Beth: "Art Ensemble of Chicago, R.E.M., Susie Ibarra, Television, Sonic Youth, Pharoah Sanders, Elmore James, Jay-Z."

LK: Are lyrics important to Black Lipstick? Why and what are they about?
Phil: "The lyrics are extremely important and they are about lots of really important stuff, like partay-ing, the ladeez we love, drugz, how much work sux, and how cool we are. We really do work hard on our lyrics and there is a lot of meaning in them that cannot easily be summarized in just a couple of words -- there are lots of word plays and puns in the songs. A lot of the time we try to use cheap slang to try to say something deeper."

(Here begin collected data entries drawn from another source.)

Relaxed structures from a DFT study of gaseous SiH2(OSiH3); name: dihydrido(siloxo)silicon

They can include metastable forms and fragments. An ion may have rearranged or come apart. Learned potentials proposed many of the starting structures.

The neutral form of SiH2(OSiH3) (5 H, 1 O and 2 Si atoms, doublet), relaxed in ωB97X-D3(BJ):
8
pbc="F F F"
Si -1.178 -0.445 1.265
H -1.252 0.962 1.761
H -0.918 -1.38 2.393
Si 0.68 0.19 -1.112
O 0.059 -0.587 0.196
H -0.056 -0.213 -2.333
H 0.558 1.658 -0.93
H 2.106 -0.185 -1.239

The cation of SiH2(OSiH3) (5 H, 1 O and 2 Si atoms, charge +1, singlet), relaxed in ωB97X-D3(BJ):
8
pbc="F F F"
Si -0.862 -0.351 1.525
H -1.564 0.758 2.178
H -0.855 -1.706 2.085
Si 0.716 0.289 -1.264
O -0.107 -0.088 0.208
H -0.036 -0.449 -2.29
H 0.623 1.75 -1.392
H 2.084 -0.204 -1.049

The anion of SiH2(OSiH3) (5 H, 1 O and 2 Si atoms, charge -1, singlet), relaxed in ωB97X-D3(BJ):
8
pbc="F F F"
Si 1.016 -1.633 0.415
H -0.244 -1.863 1.289
H 1.48 -0.441 1.3
Si -0.435 0.765 -0.583
O 0.245 -0.666 -0.858
H -1.093 1.26 -1.84
H 0.533 1.833 -0.188
H -1.502 0.746 0.464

LK: Are you planning a European tour?
Beth: "Yes, we would love to tour Europe. We plan on spending a lot of time in Hash bars and subways. If anyone would like to help us set up a show, please contact our Booking Agent Extrodinaire, Noel at noel@peekaboorecords.com."
Phil: "That would be a dream come true. I have never been to Europe. We would love to go to Iceland. Is it true that the Fall was huge there in the '80s?"
Travis: "Yes, if someone would help us book shows in Europe, we're there!"

LK: Many journalists have been saying things like "The White Stripes, Strokes and Black Rebel Motorcycle Club are the bands that will save Rock and Roll". What do you think of that?
Phil: "It sounds like typical invent-a-trend rock journalism. If you read enough music magazines over the years you can see it's just the same story over and over again: (Insert band name here) (saves/destroys) rock and roll. Some journalist has to make a deadline and some record company istrying to sell some CDs, etc. Whatever. I like all three of those bands, though. I don't think the stupid hype or whatnot should reflect at all on their music, which is good. I hope that they can sell a couple more CDs or whatnot; they all deserve it for making good, honest rocking tunes."
Beth: "Rock and roll never died in the first place, but I am glad that there are rock bands out there that are still popular."

LK: Is there anything that you want to add?
Phil: "Is it true that people in Iceland are smarter, better looking and cooler than people from any other country? Is that fair? How about an exchange program? Some of y'all come live in Texas get fat off Tex Mex food and work a shitty job in an over-air-conditioned office, and we'll move up to Iceland, hang out in hot springs and talk about Voltaire or Foucoult or whatever, while listening to Fall records. Cool?"